Hm… I seem to have come down with some slight nation fatigue. Like I wrote in my last column, nations are marvelous social venues and you should absolutely go there and bla bla bla bla, bla bla, bla bla bla (garble garble), but all that holds true somewhat less for people like me who’ve been increasingly droopy fixtures at nation clubs for longer than some of these new freshmen have been alive, give or take a few years.

I mean, jeez, me and my personal Pokémon team of compadres went to Lund Nation’s freshman party, more out of habit than anything I guess, and I nearly spat out my asparagus when I realized, mid-conversation, that I am now halfway to fifty. And yet I continue to look like a botched attempt to recreate Prince Joffrey as a custom character in Wrestlemania for the Xbox, while the new male students keep coming off the adolescent assembly line manlier, taller and more dismayingly handsome every year, despite them being all of, like, 12 years old according to my calculations. What the crud?

Sure, nation clubs have always been some pretty tough sexual bazaars, and racing up the stairs to Lund’s Penthouse in particular always brought to mind the sort of upriver climb that pacific salmon undertake in order to get to mate one final time before they die, but still… When did it all become such a slog? It used to be that I could just have a few shots and turn into a suave tornado like Jim Carrey donning The Mask or something (that’s what it felt like anyway.
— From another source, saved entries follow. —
Al 2.952 6.137 0.064
Al -6.208 6.35 0.051
Al -9.384 6.392 0.078
Al -3.086 15.409 0.079
Al 0.078 15.398 0.068
Al -1.607 4.846 1.341
Al -1.56 1.324 1.399
Os -4.583 4.601 1.431
Os -7.763 4.669 1.374
Al -4.724 8.106 1.362
Os -7.834 14.03 1.408
Os -4.627 17.146 1.368
Os 1.446 4.675 1.535
Os -10.961 7.799 1.534
Os -7.747 7.837 1.518
Os -1.592 7.77 1.531
Os 1.547 7.827 1.505
Os -4.687 10.834 1.52
Os -7.855 10.949 1.512
Os -1.542 10.948 1.494
Os 1.541 10.919 1.493
Os 4.697 11.002 1.482
Os -4.684 14.015 1.496
Os -1.516 14.018 1.51
Os 1.66 14.006 1.515
Al -6.177 6.22 2.699
Al -6.234 15.605 2.741
Al -3.09 15.581 2.737
Al 0.038 15.611 2.743
Al -3.035 3.059 2.815
Al -0.059 3.095 2.775
Al -9.307 6.221 2.768
Al 0.036 6.331 2.838
Al -3.282 6.361 2.791
Al -9.393 9.38 2.785
Al -3.031 9.44 2.836
Al -0.028 9.378 2.785
Al 3.123 9.378 2.753
Al 3.036 12.366 2.842
Al -9.399 12.511 2.772
Al -6.258 12.483 2.781
Al -3.113 12.478 2.779
Al 0.034 12.481 2.795
Al -6.121 18.625 2.799
Al -6.345 9.47 2.854
Al -1.557 17.126 4.247
Al -4.578 4.589 4.275
Al 1.522 4.703 4.328
Al -10.88 7.754 4.292
Al -7.776 7.81 4.313
Al -1.6 7.81 4.314
Al 1.547 7.863 4.326
Al -4.675 10.941 4.312
Al 1.518 10.88 4.344
Al 4.678 10.888 4.291
Al -7.865 10.97 4.348
Al -1.542 10.976 4.331
Al -4.672 14.048 4.272
Al -7.809 14.062 4.311
Al -1.508 14.061 4.287
Al 1.582 14.056 4.312
Al -4.616 17.121 4.293
Al -1.571 4.707 4.377
Al -4.723 7.857 4.386
Al 4.672 13.965 4.355
Os -6.21 15.616 5.544
Os -3.082 15.605 5.549
Os -6.216 18.704 5.521
Os -3.021 3.087 5.619
Os -9.292 6.218 5.564
Os -3.179 6.225 5.588
Os -0.041 6.265 5.578
Os -3.133 9.385 5.593
Os -0.056 9.384 5.596
Os 3.11 9.355 5.602
Os 3.115 12.443 5.569
Os -6.244 12.509 5.574
Os -3.097 12.528 5.557
Os 0.017 12.512 5.587
Os 0.044 15.692 5.561
Al -6.158 6.071 5.75
Os -9.426 9.366 5.698
Os -6.257 9.382 5.674
Os -9.398 12.519 5.681
Al -0.015 3.041 5.793
Al -7.792 7.701 7.026
Al -7.769 11.025 6.99
Al -4.555 11.091 7.028
Al -7.676 14.149 7.028
Al -1.616 4.757 7.144
Al 1.433 4.848 7.059
Al -10.943 7.516 7.071
Al -4.535 7.775 7.093
Al -1.589 7.825 7.112
Al 1.41 7.907 7.063
Al 1.537 10.914 7.105
Al -1.575 10.955 7.102
Al 4.609 13.907 7.13
Al -1.544 14.049 7.085
Al 1.577 14.019 7.089
Al -4.659 14.053 7.079
Al -7.8 17.127 7.058
Al -4.639 17.12 7.071
Al -1.638 17.069 7.117
Al -4.547 4.541 7.172
Al -9.538 9.253 8.422
Al -6.092 9.476 8.382
Os 0.131 3.094 8.546
Os -6.2 6.223 8.53
Al -9.312 12.671 8.505
Os -3.113 6.223 8.65
Os -0.022 6.242 8.643
Os 3.082 9.223 8.63
Os -3.223 9.394 8.65
Os -0.065 9.369 8.629
Os 3.117 12.436 8.61
Os -3.126 12.518 8.626
Os -0.001 12.48 8.61
Os -6.207 15.588 8.587
Os -3.118 15.597 8.614
Os 0.034 15.591 8.577
Os 3.185 15.555 8.599
Os -6.245 18.663 8.568
Os -3.067 18.785 8.613
Os -6.327 12.394 8.651
Al -7.676 7.828 9.819
Al -7.84 17.078 9.779
Al -1.513 17.132 9.841
Al -4.643 4.611 9.895
Al -1.519 4.607 9.859
Al -4.668 7.754 9.851
Al -1.613 7.829 9.9
Al 1.399 7.822 9.942
Al 1.54 10.911 9.88
Al -1.572 10.961 9.89
Al -4.688 14.038 9.903
Al 1.564 14.03 9.873
Al 4.734 14.02 9.873
Al -1.531 14.061 9.879
Al -4.652 17.16 9.864
Al -4.777 20.151 9.86
Al -7.865 10.845 9.96
Al -10.945 10.985 9.961
Al -4.635 11.034 9.954
Al -7.694 14.133 9.955
Al 2.999 9.273 11.35
Al -3.052 18.687 11.316
Al -3.039 6.13 11.412
Al -6.173 6.189 11.403
Al -3.12 9.439 11.433
Al -6.297 12.486 11.446
Al -3.089 12.542 11.446
Al 0.001 12.473 11.416
Al 3.129 12.497 11.376
Al -6.172 15.647 11.442
Al -3.1 15.608 11.415
Al 0.022 15.598 11.399
Al 3.163 15.56 11.4
Al -6.405 18.515 11.399
Al 0.015 3.105 11.464
Al -0.078 6.234 11.469
Al -9.416 9.262 11.524
Al -6.189 9.326 11.538
Al -0.059 9.389 11.457
Al -9.349 12.503 11.525
Os 1.497 7.793 12.714
Os -10.911 10.895 12.706
Os -7.823 10.854 12.723
Os -1.568 10.945 12.726
Os 1.634 10.92 12.687
Os 1.564 14.014 12.662
Os 4.756 14.011 12.681
Os -4.692 14.054 12.709
Os -1.53 14.078 12.695
Os -7.832 14.159 12.703
Os -4.633 17.239 12.673
Os -1.509 17.239 12.676
Os 1.59 17.16 12.659
Os -1.536 4.626 12.83
Os -1.674 7.798 12.81
Os -4.709 10.966 12.776
Al -4.762 20.037 12.814
Al -7.778 7.692 12.946
Al -4.544 7.732 12.924
Al -7.986 16.999 12.875
Al -3.127 6.03 14.233
Al 0.098 6.205 14.173
Al -12.387 9.283 14.208
Al 0.07 9.481 14.183
Al -3.143 9.559 14.221
Al -6.395 12.604 14.168
Al -3.009 12.603 14.179
Al 3.005 15.456 14.153

A periodic cell (120 Al and 80 Os atoms), relaxed in PBEsol with the lattice free:
200
Lattice="6.204 12.4072 -0.0006 -12.408 6.2036 0.0002 -0.0005 -0.0004 14.1763" pbc="T T T"
Al 0 0 0
Al -6.204 3.101 0
Al -3.102 3.101 0
Al 0 3.102 0
Al -9.306 6.204 0
Al -6.204 6.203 0
Al -3.102 6.203 0
Al 0 6.203 0
Al 3.102 6.203 -0.001
Al -9.306 9.305 0
Al -6.204 9.305 0
Al -3.102 9.305 0
Al 0 9.305 0
Al 3.102 9.305 0
Al -6.204 12.407 0
Al -3.102 12.407 0
Al 0 12.407 0
Al 3.102 12.407 0
Al -6.204 15.509 0
Al -3.102 15.509 0
Os -1.551 1.551 1.51
Os -7.755 4.652 1.51
Os -4.654 4.652 1.51
Os -1.551 4.652 1.51
Os 1.551 4.653 1.509
Os -10.857 7.754 1.51
Os -7.755 7.754 1.509
Os -4.653 7.754 1.51
Os -1.551 7.754 1.51
Os 1.551 7.754 1.509
Os -7.755 10.856 1.509
Os -4.653 10.856 1.509
Os -1.551 10.856 1.509
Os 1.551 10.856 1.509
Os 4.653 10.856 1.509
Os -7.755 13.958 1.509
Os -4.653 13.958 1.509
Os -1.551 13.958 1.509
Os 1.551 13.958 1.509
Os -4.653 17.06 1.509
Al 0 0 2.772
Al -6.204 3.102 2.773
Al -3.102 3.102 2.773
Al 0 3.102 2.772
Al -9.306 6.204 2.772
Al -6.205 6.204 2.772
Al -3.103 6.203 2.772
Al 0 6.204 2.772
Al 3.102 6.204 2.772
Al -9.306 9.306 2.772
Al -6.204 9.306 2.772
Al -3.102 9.305 2.772
Al 0 9.305 2.772
Al 3.102 9.305 2.772
Al -6.204 12.407 2.772
Al -3.102 12.407 2.772
Al 0 12.407 2.772
Al 3.102 12.407 2.772
Al -6.204 15.509 2.772
Al -3.102 15.509 2.772
Al -1.551 1.551 4.314
Al -7.755 4.653 4.315
Al -4.654 4.653 4.315
Al -1.551 4.653 4.314
Al 1.551 4.653 4.314
Al -10.857 7.755 4.314
Al -7.755 7.755 4.314
Al -4.654 7.755 4.314
Al -1.551 7.754 4.314
Al 1.551 7.755 4.314
Al -7.755 10.857 4.314
Al -4.653 10.856 4.314
Al -1.551 10.856 4.314
Al 1.551 10.856 4.314
Al 4.653 10.856 4.314
Al -7.755 13.958 4.314
Al -4.653 13.958 4.314
Al -1.551 13.958 4.314
Al 1.551 13.958 4.314
Al -4.653 17.06 4.314
Os 0 0 5.579
Os -6.204 3.101 5.579
Os -3.102 3.102 5.579
Os 0 3.102 5.579
Os -9.306 6.204 5.579
Os -6.204 6.204 5.579
Os -3.103 6.204 5.579
Os 0 6.204 5.579
Os 3.102 6.204 5.579
Os -9.306 9.306 5.579
Os -6.204 9.305 5.579
Os -3.102 9.305 5.579
Os 0 9.305 5.579
Os 3.102 9.305 5.579
Os -6.204 12.407 5.579
Os -3.102 12.407 5.579
Os 0 12.407 5.579
Os 3.102 12.407 5.579
Os -6.204 15.509 5.579
Os -3.102 15.509 5.579
Al -1.551 1.55 7.088
Al -7.755 4.652 7.089
Al -4.653 4.652 7.088
Al -1.551 4.652 7.088
Al 1.551 4.653 7.088
Al -10.857 7.754 7.088
Al -7.755 7.754 7.088
Al -4.653 7.754 7.088
Al -1.551 7.754 7.088
Al 1.551 7.754 7.088
Al -7.755 10.856 7.088
Al -4.653 10.856 7.088
Al -1.551 10.856 7.088
Al 1.551 10.856 7.088
Al 4.653 10.856 7.088
Al -7.755 13.958 7.088
Al -4.653 13.957 7.088
Al -1.551 13.957 7.088
Al 1.551 13.957 7.088
Al -4.653 17.059 7.088
Os 0 0 8.598
Os -6.205 3.101 8.598
Os -3.103 3.101 8.598
Os -0.001 3.102 8.598
Os -9.307 6.203 8.598
Os -6.205 6.203 8.598
Os -3.103 6.203 8.598
Os -0.001 6.203 8.598
Os 3.102 6.203 8.598
Os -9.307 9.305 8.598
Os -6.205 9.305 8.598
Os -3.103 9.305 8.598
Os -0.001 9.305 8.598
Os 3.102 9.305 8.598
Os -6.204 12.407 8.598
Os -3.103 12.407 8.598
Os -0.001 12.406 8.598
Os 3.102 12.407 8.597
Os -6.204 15.509 8.598
Os -3.102 15.508 8.598
Al -1.551 1.551 9.861
Al -7.756 4.652 9.862
Al -4.654 4.652 9.861
Al -1.552 4.653 9.861
Al 1.551 4.653 9.861
Al -10.857 7.755 9.861
Al -7.756 7.755 9.861
Al -4.654 7.754 9.861
Al -1.552 7.754 9.861
Al 1.551 7.754 9.861
Al -7.755 10.856 9.861
Al -4.654 10.856 9.861
Al -1.551 10.856 9.861
Al 1.551 10.856 9.861
Al 4.653 10.856 9.861
Al -7.755 13.958 9.861
Al -4.653 13.958 9.861
Al -1.551 13.958 9.861
Al 1.551 13.958 9.861
Al -4.653 17.06 9.861
Al 0 0 11.403
Al -6.204 3.101 11.403
Al -3.103 3.101 11.403
Al -0.001 3.102 11.403
Al -9.307 6.204 11.403
Al -6.205 6.203 11.403
Al -3.103 6.203 11.403
Al -0.001 6.203 11.403
Al 3.102 6.203 11.403
Al -9.307 9.306 11.403
Al -6.205 9.305 11.403
Al -3.103 9.305 11.403
Al 0 9.305 11.403
Al 3.102 9.305 11.403
Al -6.204 12.407 11.403
Al -3.103 12.407 11.403
Al 0 12.407 11.403
Al 3.102 12.407 11.403
Al -6.204 15.509 11.403
Al -3.102 15.509 11.403
Os -1.551 1.551 12.667
Os -7.755 4.652 12.668
Os -4.653 4.652 12.668
Os -1.551 4.652 12.667
Os 1.551 4.652 12.667
Os -10.857 7.754 12.667
Os -7.755 7.754 12.667
Os -4.653 7.754 12.667
Os -1.551 7.754 12.667
Os 1.551 7.754 12.667
Os -7.755 10.856 12.667
Os -4.653 10.856 12.667
Os -1.551 10.856 12.667
Os 1.551 10.856 12.667
Os 4.653 10.856 12.667
Os -7.755 13.958 12.667
Os -4.653 13.958 12.667
Os -1.551 13.958 12.667
Os 1.551 13.958 12.667
Os -4.653 17.06 12.667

Could be that I’ve just been stumbling around inviting people to a party in my pants all these years) but lately it’s been more akin to a tired old Ewok banging on the foot of an AT-ST whenever I go up against a fresh shipment of these mint-condition, unlimited-edition Ken dolls.

Sure, I was never exactly part of the bourgeoise in the sexual class struggle, but I used to make do, and got with some really cool women over the years as a result. I mean, I don’t want you to think I’m some sort of dork loser, that’s just a recent development (and don’t mind the picture here to the right, I was having a bad face day). It’s just the nation grind, man… At my age, it’s becoming plain undignified.

Still, I’m not hating on the young bucks or anything, the onus is pretty clearly on me. Perhaps the nation gods are just telling me to Get out of the way! Shoo! Quit hogging all the good Life! Well, in any case, there are some passable alternatives to student nightlife in Lund, and I thought I’d list a few of them.

Hercules

Decent but unremarkable club at Stortorget, aside from the exorbitant entry fee of 100 SEK for non-students, which you don’t want to incur by plum forgetting your nation card. I mean, then you might just be tempted to try and both win the fee back and woo the lady dealer in one fell swoop by betting your entire savings account on 6 and 9 at the blackjack table, which is an absolutely fantastic, surefire way of Not Accomplishing Either Of Those Things, but hey, it’s your call.

Gloria’s

If Lund’s Penthouse is an elevated salmon spawning ground, Gloria’s is a secluded prehistoric lagoon where even a particularly uncool, outcast old salmon can plop down from the future and find himself proclaimed the Prince That Was Promised by an awestruck choir of all sorts of ancient sea-creatures (okay, that’s enough metaphors for today). Insulting ageist similes aside, Gloria’s a good place to go if you’re interested in meeting people with more life experience than just being a zygote and sitting around watching Netflix all day.

Ariman

Popular and authentic pub that attracts a mix between tired old revolutionaries and young intellectuals. A lot of smart, hip people like it, so if engaging in some light, exhilarating discourse on the semiotic significance of lamps in contemporary Latvian cinema sounds like a dynamite way to spend a Saturday night to you, step right up. Me, I’d rather go someplace more plebeian and/or less mustachioed instead.